Posts Tagged ‘Pitchfork’

A Statistical Analysis of Pitchfork’s Ratings pt. 2

Monday, March 21st, 2011

About a year ago, I whipped together a quick look into Pitchfork’s album rating system in order to give artists who have been reviewed by the site a better understanding of what their numerical value actually meant. In order to do so, I compiled a more-or-less complete breakdown of p4ks album reviews of original music (no reissues, no live albums, no “greatest hits”) from February 24, 2009 to February 24, 2010 and displayed the scores in more meaningful percentiles. I also made a series of observations concerning their “Best New Music” designation which produced a little bit of a stir.

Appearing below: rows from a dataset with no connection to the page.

Calculated properties

Q: What does r2SCAN+rVV10 give for TlAgReCl6 (space group P-31c, no. 163)?
A: The m_e* is 4.70 mₑ.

CoAgCu (space group P3m1) by DFT (PBEsol) (remark: not the ground state) → magnetic moment per atom 0.53 μ_B/atom
GeSSe (space group P3m1) by DFT-LDA → enthalpy of formation -0.24 eV per atom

When HfZrTa2Ge2 (I4mm) (+1% uniaxial strain along [110], other dimensions held) is calculated with MACE-MPA-0 (machine-learned potential), the strain-induced change in total energy is 1.892 meV per atom and the longitudinal stress in uniaxial tension (+) or compression (−) is 3.202 GPa.

When SrCdSbH (P3m1) is calculated with r2SCAN, the cell volume per atom is 24.2 Å^3/atom.

When NbCu4 (I4/m) is calculated with MS1, the density of states N(E) averaged over approximately EF ± 0.2 eV is 0.600 states/eV per atom.

We ran vdW-DF3-opt1 on AsSb3Se4Te2 (Pm) and found that its E_f is -0.14 eV/atom.

We ran SCAN+rVV10 on ordered Cs0.2K0.4Rb0.4F (C2/m) (uniaxial strain ∥ [001]: -3%) and found that its calculated bandgap is 6.31 eV.

We ran HSE06 on NiPdAg2O4 (P2/m) and found that its cell volume per atom is 12.6 Å^3/atom.

When Sc2IrCu (Fm-3m) is calculated with PBEsol+SOC, the density of states N(E) averaged over approximately EF ± 0.2 eV is 0.580 states/eV per atom.

When ordered MgMnSi0.75Ge0.25 (I4mm) (uniaxial strain ∥ [110]: +1.5%) is calculated with PET-OMat-S (machine-learned potential) (remark: not the ground state; without LO-TO splitting), the highest-frequency Γ mode without LO–TO splitting is 357 cm⁻¹.

When ordered Ba0.5Sr0.5O (Pmma) is calculated with PBEsol (remark: doubtful: two programs disagree under PBEsol), the enthalpy of mixing ΔH_mix from the P63/mmc end members BaO and SrO is 36.40 meV per atom.

When Sn2GePb5 (P3m1) is calculated with PET-OMat-S (machine-learned potential), the cell volume per atom is 39.3 Å^3/atom.

When SrLi2S2 (P-3m1) is calculated with r2SCAN (remark: doubtful: it includes the strain energy of another functional's geometry), the E_f is -1.88 eV/atom.

When Rh2PtCu3 (Amm2) (sheared by +6.75% between the [100] and [010] axes) is calculated with PBEsol, the density of states N(E) averaged over approximately EF ± 0.2 eV is 1.145 states/eV per atom, the strain-induced change in total energy is 19.55 meV per atom and the shear stress is 7.351 GPa.

When W2VSe4Te2 (P3m1) is calculated with r2SCAN, the density of states N(E) averaged over approximately EF ± 0.2 eV is 0.075 states/eV per atom, the DOS spin polarization near EF is -85.17 % and the highest spin moment of any atom is 1.101 Bohr magnetons.

When Na2MnSnI6 (R3) is calculated with PBEsol, the E_f is -0.91 eV/atom.

When NaAuSe (F-43m) is calculated with r2SCAN, the density ρ is 7.465 g/cm3, the avg. NN distance rNN is 2.785 Å, the unit cell dimension a is 6.431 Å and the mean distance between the gold site and the 4 closest atoms is 2.785 Å.

We ran MS-PBEl on Al4N2PAs (R3m) (remark: doubtful: it includes the strain energy of another functional's geometry) and found that its E_f is -0.58 eV/atom.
Calculations on tetragonal lanthanum silver silicide (LaAg2Si2) (I4/mmm) with PBEsol+U yield a volume of 19.1 Å³ per atom. Experimentally, LaAg2Si2 (I4/mmm) has a volume of 19.63 Å³/atom (diffraction).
Computed values

We ran PBEsol on MgCdHg3S5 (R3m) and found that its lowest optical phonon at the zone centre (negative if imaginary) is 19.90 cm⁻¹.
We ran PBEsol on Pt2Cu (C2/c) and found that its electron-phonon coupling constant λ is 0.398 and its electrons' mean free path at 300 K is 5.110 nm.
When Cu3VS2Te2 (Cmm2) is calculated with PBEsol, the hole mass (harmonic mean over directions) is 0.400 m_e, the shear modulus (Hill average) is 25.00 GPa, the Young's modulus (Hill average) is 63.04 GPa, the Poisson's ratio (Hill average) is 0.261 and the longitudinal speed of sound in a polycrystal is 3.779 km/s.
When GaAlB2N4 (Pm) is calculated with PET-OMAD-S (machine-learned potential), the shear modulus (Hill average) is 171.3 GPa, the Young's modulus (Hill average) is 420.5 GPa, the Poisson's ratio (Hill average) is 0.228, the Vickers hardness (empirical estimate) is 25.86 GPa, the longitudinal speed of sound in a polycrystal is 10.48 km/s and the transverse speed of sound in a polycrystal is 6.228 km/s.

r2SCAN+rVV10 predicts that RbBiS2 [P21/c] has a density of 5.19 g/cc, an E_compound − E_competing phases of 42 meV/atom and an energy of cohesion of 3.27 eV/atom.
Boltzmann equation in r2SCAN gives SrTa2O6 [Pnma] an off-diagonal fraction κ_OD/κ_L at room temperature (BTE, r2SCAN) of 11 %, a r2SCAN direction-averaged lattice thermal conductivity κ_L at room temperature of 5 W/m·K, a lowest principal lattice thermal conductivity at room temperature from the phonon Boltzmann equation with r2SCAN force constants of 3.54 W/m·K and a mean fractional phonon linewidth at room temperature from r²SCAN Boltzmann transport calculations of 2.1 %.
r2SCAN meta-GGA gives KSO₂Cl [P2₁] a ΔH_f of -1.54 eV/atom.
r2SCAN+rVV10 gives CaBeAs₂ [P4/nmm] a solar absorptance of a flat surface of 49 %, a localized surface plasmon resonance quality factor −ε_1/ε_2 at 633 nm of 0.00, a reflectance (633 nm) of 49 %, a T_vis (daylight, 10 nm thick film) of 69 % and a difference in reflectivity between polarization directions at a wavelength of 633 nm of 30 points.
r2SCAN+rVV10 predicts that Ta₃RhH [P4₂/mmc] has a magnetic moment per atom of 0.00 μ_B/atom.
r2SCAN meta-GGA gives ScRh5Ge3 [P63/m] a ΔH_f of -0.69 eV/atom.
r2SCAN meta-GGA predicts that Zr₄C₃N [Pm3̄m] has an atomic volume of 12.8 Å3/atom.
r2SCAN meta-GGA gives Ti₂Rh₆B [Fm3̄m] a v_F (rms) of 4.41 10⁵ m/s.
r2SCAN+rVV10 predicts that In₂MoS₂ [P3̄m1] has a density of 6.12 g/cc, an E_compound − E_competing phases of 33 meV/atom, an energy of cohesion of 4.05 eV/atom and an electronic density of states at the Fermi level N(E_F) of 0.24 per eV per atom.
r2SCAN+rVV10 predicts that Cs₂SnGeBr₆ [P2₁/m] has a ΔH_f of -1.28 eV/atom.
r2SCAN+rVV10 predicts that ordered BiBr₁.₅Cl₁.₅ [P3] has a density of 5.44 g/cc, an E_compound − E_competing phases of 22 meV/atom and an energy of cohesion of 2.68 eV/atom.
HSE06 hybrid DFT gives NaCuTe [Pnma] a calculated band gap of 1.55 eV.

Calculated properties

We ran r²SCAN+rVV10 on the etch step (*O)3Si(OH) + HCl(g) → (*O)2SiCl(OH) + *OH (HCl breaking the Si-O back bond) on a-SiO2 with 2.1 OSiMe3/nm² and 2.1 OH/nm² (initial d(Si-O) = 1.61, 1.61, 1.62, 1.65 Å at the reacting Si, 1.65 Å bond broken, cell area 1.45 nm²) (remark: one patch of a glass that a learned potential made; one site of one small amorphous model; the reference surface relaxed to a lower form; charges from the smooth valence density) and found that its total Bader charge Q of the gas-derived atoms in the TS structure is -0.04 e and its summed Bader partial charge of the atoms supplied by the gas (after reaction, before product desorption) is -0.08 e.

When the reaction GaMe3 → GaMe2* + Me* (dissociative adsorption) on bare β-Si3N4(0001) (1.50 nm² cell) is calculated with r²SCAN+rVV10 (remark: charges from the smooth valence density), the total Bader charge of the atoms that came from the gas (with the products adsorbed) is -0.03 e.

When the etch step HF(g) → F (on 1 Zr) + H (on 1 O) (HF splitting its H-F bond, starting over Zr and O) on hydroxylated monoclinic ZrO2(-111), with 4.5 bridging OH per nm² (supercell cross-section 1.33 nm²) is calculated with r²SCAN+rVV10 (remark: charges from the smooth valence density), the summed Bader partial charge of the atoms supplied by the gas (after reaction, before product desorption) is -0.10 e.

When the etch step CHF3(g) → CF2 (near the surface, with no covalent bond to it) + F (on 1 Sn) + H (on 1 O) (CHF3 breaking its C-F bond) on bare rutile SnO2(110) (1.29 nm² cell) is calculated with r²SCAN+rVV10 (remark: sensitive to the slab's thickness; charges from the smooth valence density), the total Bader charge Q of the gas-derived atoms in the TS structure is -0.02 e.

We ran r²SCAN+rVV10 on the etch step COF2(g) → COF (on 1 Ga and 1 O) + F (on 2 Zn) (COF2 breaking its C-F bond) on clean amorphous InGaZnO4 surface (supercell cross-section 1.16 nm²) (remark: one patch of a glass that a learned potential made; charges from the smooth valence density) and found that its summed Bader partial charge of the atoms supplied by the gas (after reaction, before product desorption) is -0.20 e.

Computed values

Task: estimate the DFT-PBEsol result for CsTi2P2 (space group I4/mmm).
Answer: theoretical density 3.792 g cm⁻³, mean nearest-neighbour distance 2.703 Å, lattice parameter a 4.191 Å, unit cell dimension c 14.49 Å and mean Ti-site bond distance (CN = 4) 2.425 Å

Task: estimate the DFT-PBEsol result for NbAlO2 (space group R-3m).
Answer: theoretical density 6.033 g cm⁻³, mean nearest-neighbour distance 2.085 Å, lattice parameter a 2.786 Å, unit cell dimension c 18.66 Å and mean Al-site bond distance (CN = 6) 1.898 Å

Now, a year later, I decided it would be interesting to see if the dynamic of Pitchfork’s ratings system has changed over time by briefly analyzing album ratings from February 25, 2010 to February 25, 2011 against my previous data set. Again, I focused my attention on original content which meant I had to go through each album review individually and see if it met my criteria for inclusion. In addition to the items mentioned above, soundtracks, label compilations, and comedy albums were excluded but EPs, remix albums, and mixtapes were deemed OK as I wanted to maintain consistency with the previous year’s analysis. The first astonishing thing I noticed when putting together the data sets was how the total number of original albums reviewed by the site were nearly identical from 2009 to 2010 (1025 and 1027, respectively)!

So without further ado, let’s get to some plots (click on the images to view a slightly larger size):

The above histogram shows the distribution of the scores for each year. Glancing at the figures, you can easily tell that there is good agreement between the two years (in fact, the correlation coefficient is .9336, indicating that the data is strongly correlated). This was expected as any long-time p4k readers can attest to the fact that:

  • Pitchfork tends to not review low performing albums (the reason why the plots are negatively skewed).
  • A majority of album ratings fall within the 6.0 – 8.0 range.
  • An extremely small amount are of high quality, explaining the dearth of albums achieving 9.0 and above.

However, a more detailed inspection between the two histograms show a couple of interesting differences. For one, the most recent data set (I’ll refer to it as “albums from 2010″ from now on, which is somewhat of misnomer but close enough for our purposes) shows ratings centered at a higher value than the previous year’s data (which I’ll refer to as “albums from 2009″). This can be shown more clearly by looking at the two histograms overlapped on each other. What this implies is that the albums from 2010 were rated more favorably than albums from 2009.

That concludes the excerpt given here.